House Passes Two-Year Budget Deal to Avoid Big Across-the-Board Spending Cuts
Trump says he will sign the bill to boost spending by $320B, but the Senate must act first.
The House on Thursday passed 284-149 a two-year budget deal that would boost top-line spending levels and put lawmakers on a path to set line-by-line appropriations for agencies across government.
The vote followed months of negotiations spearheaded primarily by House Democrats and the Trump administration and avoids drastic, across-the-board funding cuts that were set to take place in October. It would also suspend the debt ceiling for two years, staving off the threat of a default.
The measure—which will now go to the Senate for consideration, where it is expected to pass next week—would boost funding across defense and non-defense agencies by $320 billion over the next two years compared to levels established under the 2011 Budget Control Act. Absent the budget deal, federal agencies would have seen a $125 billion cut in fiscal 2020 alone across both defense and non-defense spending.
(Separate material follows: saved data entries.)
Computed values

gas-phase dissociative electron attachment e⁻ + SnHEt3 → SnEt3⁻ + H | B2GP-PLYP-D3(BJ)//ωB97X-D3(BJ) (remark: not checked against measurements) | thermochemical threshold at 0 K: 1.53 eV
gas-phase dissociative electron attachment e⁻ + Et2O → CH3CH2OCH2CH2 + H⁻, parent molecule: diethyl ether | r2SCAN-D4//ωB97X-D3(BJ) (remark: not checked against measurements) | thermochemical threshold at 0 K: 3.42 eV
gas-phase dissociative ionization e⁻ + Ru(acac)2(CO) → Ru(acac)2⁺ + CO + 2 e⁻, acac: acetylacetonato | PBE0-D3(BJ)//ωB97X-D3(BJ) (remark: not checked against measurements; an electronic state is unsure) | thermochemical threshold at 0 K: 8.13 eV
electron-induced heterolytic cleavage IrI(CO)3 → Ir(CO)3⁺ + I⁻ in the gas phase | B2GP-PLYP-D3(BJ)//ωB97X-D3(BJ) (remark: not checked against measurements) | thermochemical threshold at 0 K: 7.93 eV
gas-phase dissociative electron attachment e⁻ + Ti(CH2SiMe3)Cl3 → TiCl3 + CH2SiMe3⁻ | r2SCAN-D4//ωB97X-D3(BJ) (remark: not checked against measurements) | thermochemical threshold at 0 K: 1.78 eV
gas-phase dissociative electron attachment e⁻ + W(SiMe3)F5 → W(SiMe3)F4 + F⁻ | ωB97M-V//ωB97X-D3(BJ) (remark: not checked against measurements) | thermochemical threshold at 0 K: 0.90 eV
gas-phase ion-pair formation e⁻ + InCl2(Me-amd) → InCl(Me-amd)⁺ + Cl⁻ + e⁻, Me-amd: N,N'-dimethylacetamidinato | B2GP-PLYP-D3(BJ)//ωB97X-D3(BJ) (remark: not checked against measurements) | thermochemical threshold at 0 K: 6.86 eV
gas-phase dissociative ionization e⁻ + Htfac → tfac + H⁺ + 2 e⁻, parent molecule: trifluoroacetylacetone (enol), tfac: the neutral radical of the trifluoroacetylacetonato ligand | B2GP-PLYP-D3(BJ)//ωB97X-D3(BJ) (remark: this method's mean absolute error is over its lab check's limit) | thermochemical threshold at 0 K: 17.67 eV
the gas-phase ion-pair formation e⁻ + Si(SiH3)F2 → SiF2⁻ + SiH3⁺ + e⁻ | PBE0-D3(BJ)//ωB97X-D3(BJ) (remark: not checked against measurements) | thermochemical threshold at 0 K: 9.14 eV
I⁺ fragment ion production via e⁻ + MoI5 → MoI4 + I⁺ + 2e⁻ in the gas phase | ωB97M-V//ωB97X-D3(BJ) (remark: not checked against measurements; includes a large, rough spin-orbit shift) | thermochemical threshold at 0 K: 10.69 eV
gas-phase dissociative ionization e⁻ + MoO2Cl(OtBu) → MoO2Cl⁺ + OtBu + 2 e⁻ | r2SCAN-D4//ωB97X-D3(BJ) (remark: not checked against measurements) | thermochemical threshold at 0 K: 13.61 eV
gas-phase dissociative electron attachment e⁻ + GeMeBr2 → GeMeBr⁻ + Br | PBE0-D3(BJ)//ωB97X-D3(BJ) (remark: not checked against measurements) | thermochemical threshold at 0 K: 1.04 eV
CH2⁺ + OH + 2e⁻ channel in electron ionization of gas-phase CH2OH, parent molecule: hydroxymethyl radical | ωB97M-V//ωB97X-D3(BJ) (remark: not checked against measurements) | thermochemical threshold at 0 K: 14.84 eV
gas-phase dissociative ionization e⁻ + AlBr3(OMe2) → AlBr3 + Me2O⁺ + 2 e⁻ | ωB97M-V//ωB97X-D3(BJ) (remark: not checked against measurements) | thermochemical threshold at 0 K: 11.09 eV
Pt(CO)3⁺ + C2H4 + 2e⁻ channel in electron ionization of gas-phase Pt(C2H4)(CO)3 | r2SCAN-D4//ωB97X-D3(BJ) (remark: not checked against measurements) | thermochemical threshold at 0 K: 9.15 eV
the gas-phase ion-pair formation e⁻ + CF3CH2OCF2CHF2 → CHF2CF2OCHCF3⁺ + H⁻ + e⁻, parent molecule: 1,1,2,2-tetrafluoroethyl 2,2,2-trifluoroethyl ether | ωB97M-V//ωB97X-D3(BJ) (remark: not checked against measurements) | thermochemical threshold at 0 K: 11.78 eV
gas-phase dissociative electron attachment e⁻ + Sn(O)Me → SnMe⁻ + O | PBE0-D3(BJ)//ωB97X-D3(BJ) (remark: not checked against measurements) | thermochemical threshold at 0 K: 2.71 eV
gas-phase dissociative electron attachment e⁻ + SiH3(NsBu2) → SiH2(NsBu2)⁻ + H | B2GP-PLYP-D3(BJ)//ωB97X-D3(BJ) (remark: not checked against measurements) | thermochemical threshold at 0 K: 2.64 eV
gas-phase DEA channel SnCl(OH)3 + e⁻ → SnCl(OH)2⁻ + OH | B2GP-PLYP-D3(BJ)//ωB97X-D3(BJ) (remark: not checked against measurements) | thermochemical threshold at 0 K: 0.19 eV
gas-phase dissociative electron attachment e⁻ + tBu-amd → (CH3)2CNC(CH3)NC(CH3)3 + CH3⁻, parent molecule: the neutral radical of the N,N'-di-tert-butylacetamidinato ligand | ωB97M-V//ωB97X-D3(BJ) (remark: not checked against measurements) | thermochemical threshold at 0 K: 0.66 eV
gas-phase dissociative electron attachment e⁻ + HfCpCl → HfCp⁻ + Cl | B2GP-PLYP-D3(BJ)//ωB97X-D3(BJ) (remark: not checked against measurements; a ground state's spin is unsure; spin-contaminated) | thermochemical threshold at 0 K: 5.23 eV
electron-induced heterolytic cleavage HOCO → C(OH)⁺ + O⁻ in the gas phase, parent molecule: hydroxyformyl radical | r2SCAN-D4//ωB97X-D3(BJ) (remark: not checked against measurements) | thermochemical threshold at 0 K: 13.53 eV
gas-phase dissociative ionization e⁻ + Hf(NEtMe)4 → Hf(NEtMe)3 + NEtMe⁺ (rearranged) + 2 e⁻ | ωB97M-V//ωB97X-D3(BJ) (remark: not checked against measurements) | thermochemical threshold at 0 K: 9.36 eV
gas-phase ion-pair formation e⁻ + AlMe2(OEt) → AlMe(OEt)⁺ + CH3⁻ + e⁻ | CCSD(T)//ωB97X-D3(BJ) (remark: not checked against measurements) | thermochemical threshold at 0 K: 9.79 eV
gas-phase dissociative ionization e⁻ + ReO2(OMe) → ReO(OMe)⁺ + O + 2 e⁻ | CCSD(T)//ωB97X-D3(BJ) (remark: not checked against measurements; some of this molecule's thresholds have a large triples correction) | thermochemical threshold at 0 K: 15.01 eV
Br⁺ fragment ion production via e⁻ + WOBr2 → WOBr + Br⁺ + 2e⁻ in the gas phase | PBE0-D3(BJ)//ωB97X-D3(BJ) (remark: not checked against measurements; a ground state's spin is unsure) | thermochemical threshold at 0 K: 15.80 eV
electron-induced heterolytic cleavage ZrO2 → ZrO⁺ + O⁻ in the gas phase | ωB97M-V//ωB97X-D3(BJ) (remark: not checked against measurements) | thermochemical threshold at 0 K: 11.60 eV
the gas-phase dissociative electron attachment e⁻ + AlBr2I → AlBr2 + I⁻ | ωB97M-V//ωB97X-D3(BJ) (remark: not checked against measurements) | thermochemical threshold at 0 K: 0.44 eV
dissociative electron capture by gaseous ReO(NH2) to give Re(NH2)⁻ and atomic oxygen | CCSD(T)//ωB97X-D3(BJ) (remark: not checked against measurements; some of this molecule's thresholds have a large triples correction; a structure keeps a stray imaginary mode) | thermochemical threshold at 0 K: 5.92 eV
Cl⁺ fragment ion production via e⁻ + GaCl2(NSi2H6) → GaCl(NSi2H6) + Cl⁺ + 2e⁻ in the gas phase | r2SCAN-D4//ωB97X-D3(BJ) (remark: not checked against measurements) | thermochemical threshold at 0 K: 17.24 eV
gas-phase dissociative ionization e⁻ + HfF2(NMe2)2 → HfF2(NMe2) + NMe2⁺ + 2 e⁻ | PBE0-D3(BJ)//ωB97X-D3(BJ) (remark: not checked against measurements; a ground state's spin is unsure; the ion is taken intact, though it has a lower isomer) | thermochemical threshold at 0 K: 12.55 eV
the gas-phase dissociative ionization e⁻ + HfFCl2 → HfCl2⁺ + F + 2 e⁻ | PBE0-D3(BJ)//ωB97X-D3(BJ) (remark: not checked against measurements) | thermochemical threshold at 0 K: 14.16 eV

A large contingent of conservative Republicans in the House voted against the bill, despite President Trump’s endorsement and his effort to lobby support. Despite some initial misgivings among progressives, Democrats fell in line and voted to approve the measure. Democrats praised the bill for permanently ending the threat of sequestration cuts and boosting funding for domestic spending next year by more than the bump for defense, while the White House and Republican leadership cited boosts for the Pentagon as a significant win for their side.
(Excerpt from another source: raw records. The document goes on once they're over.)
Calculated properties

tetragonal Hf2CN (space group #123) / GGA-PBEsol / density of states within about 0.4 eV of the Fermi level 0.228 states/eV per atom
cubic ZrCu5 (space group #216), neutral Cu vacancy defect (16-fold site), 24-atom host supercell / GGA-PBEsol / density of states within about 0.4 eV of the Fermi level 0.503 states/eV per atom
rhombohedral Sn2Si2GeC3 (space group #160) / r²SCAN / density of states within about 0.4 eV of the Fermi level 0.230 states/eV per atom
rhombohedral Sn5Ge3Si2 (space group #160), Al on the Sn site (next to 3 Ge and 1 Sn), Al doping level: 20% / GGA-PBE (remark: doubtful) / density of states within about 0.4 eV of the Fermi level 0.225 states/eV per atom
ZrTiSe4 (space group P2/m), neutral Zr-on-Ti antisite, 24-atom cell / PBE+D3(BJ) / density of states within about 0.4 eV of the Fermi level 0.238 states/eV per atom
D023 ZrAl3 (space group #139), Hf on the Zr site, Hf doping level: 25% / GGA-PBEsol / density of states within about 0.4 eV of the Fermi level 0.290 states/eV per atom
monoclinic W2SeTe3 (space group #6), Nb on the W site (site 2 of 4), Nb doping level: 25% / PBE+D3(BJ) / density of states within about 0.4 eV of the Fermi level 0.366 states/eV per atom
HgMnO3 (space group Pm-3m) / GGA-PBEsol (remark: doubtful) / density of states within about 0.4 eV of the Fermi level 0.378 states/eV per atom / spin polarisation near the Fermi level 64.16 %
Sn2SiGe3 (space group P3m1), P substituting for Ge (next to 1 Si and 3 Sn), 1 in 12 / r2SCAN+SOC / density of states within about 0.4 eV of the Fermi level 0.146 states/eV per atom
Ti3Se4Te2 (space group P-3m1) / PBE+D3(BJ) / density of states within about 0.4 eV of the Fermi level 0.418 states/eV per atom
TaNb3Se8 (space group P2/m) / GGA-PBE / density of states within about 0.4 eV of the Fermi level 0.645 states/eV per atom
monoclinic Cr2MoWN4 (space group #10) / GGA-PBEsol / density of states within about 0.4 eV of the Fermi level 0.642 states/eV per atom / energy of mixing from CrMoN2 and CrWN2 in the P-3m1 structure -2.431 meV/atom
trigonal Ti3CN2 (space group #164), neutral C antisite on the N site, 24-atom host supercell / GGA-PBE / density of states within about 0.4 eV of the Fermi level 0.342 states/eV per atom
tetragonal Hf3ZrN4 (space group #139), C on the N site (next to 5 Hf and 1 Zr), C doping level: 25% / GGA-PBE / density of states within about 0.4 eV of the Fermi level 0.264 states/eV per atom
delta-HfN, C on the N site, 1 of 16 replaced / LDA / density of states within about 0.4 eV of the Fermi level 0.289 states/eV per atom
trigonal TiPdGe (space group #157), neutral C interstitial, 27-atom host supercell / GGA-PBE / density of states within about 0.4 eV of the Fermi level 0.587 states/eV per atom
monoclinic Ta2Si3C5 (space group #8), P on the C site (site 2 of 5), 1 of 15 replaced / GGA-PBE / density of states within about 0.4 eV of the Fermi level 0.232 states/eV per atom
tetragonal HfZrC2 (space group #123), neutral Zr vacancy defect, 32-atom host supercell / GGA-PBEsol / density of states within about 0.4 eV of the Fermi level 0.253 states/eV per atom
orthorhombic Ta3B4 (space group #71) / r2SCAN+D3(BJ) / density of states within about 0.4 eV of the Fermi level 0.256 states/eV per atom
monoclinic Ni2GeSi (space group #11) / r²SCAN / density of states within about 0.4 eV of the Fermi level 0.292 states/eV per atom
monoclinic Hf2SSeTe2 (space group #8), neutral Se vacancy defect (site 1 of 2), 24-atom host supercell / PBE+D3(BJ) / density of states within about 0.4 eV of the Fermi level 0.355 states/eV per atom
orthorhombic AgAu2In (space group #22) / GGA-PBE / density of states within about 0.4 eV of the Fermi level 0.270 states/eV per atom
orthorhombic ZrSi2 (space group #70) / GGA-PBE / density of states within about 0.4 eV of the Fermi level 0.353 states/eV per atom
rhombohedral SnGe9 (space group #160) / GGA-PBEsol / density of states within about 0.4 eV of the Fermi level 0.073 states/eV per atom
monoclinic Pt8Ge3Si5 (space group #6), Bi on the Ge site (next to 2 Ge and 6 Pt), 1 of 6 replaced / r²SCAN / density of states within about 0.4 eV of the Fermi level 0.282 states/eV per atom
B2 CoAl (space group Pm-3m) / r2SCAN+rVV10 (remark: doubtful) / density of states within about 0.4 eV of the Fermi level 0.386 states/eV per atom
SrCu4As2 (space group R-3m) / r²SCAN / density of states within about 0.4 eV of the Fermi level 0.207 states/eV per atom
monoclinic Ni3Ru5Ge2Si2 (space group #6) / r²SCAN / density of states within about 0.4 eV of the Fermi level 0.729 states/eV per atom / energy of mixing from Ni4GeSi and Ru4GeSi in the Pmn21 structure 18.98 meV/atom
VAl (space group P4/mmm), Ga substituting for Al, 6.25% Ga / GGA-PBE / density of states within about 0.4 eV of the Fermi level 0.772 states/eV per atom
Nb4CP3 (space group P3m1), neutral Nb vacancy (site 7 of 8), 48-atom cell / LDA / density of states within about 0.4 eV of the Fermi level 0.418 states/eV per atom
monoclinic Sr3Mg3N4 (space group #10), neutral H interstitial, 30-atom host supercell / GGA-PBE / density of states within about 0.4 eV of the Fermi level 0.090 states/eV per atom
W2MoN3 (space group P-6m2), neutral N vacancy (next to 3 Mo and 3 W), 24-atom cell / GGA-PBE / density of states within about 0.4 eV of the Fermi level 0.462 states/eV per atom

The House now stands in recess until September, meaning the Senate must pass the bill next week without changing it. The upper chamber is expected to quickly work to pass appropriations bills upon returning from its own recess, and will have to negotiate with Democrats to reconcile those measures with the legislation the House has already approved. Congressional leaders have said they will attempt to fund agencies in fiscal 2020 with separate spending bills, rather than by merging all 12 must-pass measures into one omnibus.
Current appropriations are set to expire Oct. 1.
“The president, congressional leaders and the leadership of the Appropriations Committees shall work together to reach bicameral and bipartisan agreement on the orderly and timely consideration of FY 2020 appropriations bills to avoid a government shutdown, and a 12-bill omnibus,” House Speaker Nancy Pelosi, D-Calif., and Senate Minority Leader Chuck Schumer, D-N.Y., wrote in a summary of the agreement.
In their negotiations with Treasury Department Secretary Steve Mnuchin, Pelosi and Schumer also agreed to avoid “poison pill” policy riders in those spending bills, such as language to increase access to abortion and to prevent the administration from transferring funds to build barriers along the U.S.-Mexico border.
The budget deal would be the second such two-year agreement Trump has signed since taking office, following a similar measure passed in 2017. The bill would offset about $77 billion through increases to customs user fees and extending automatic cuts to mandatory spending.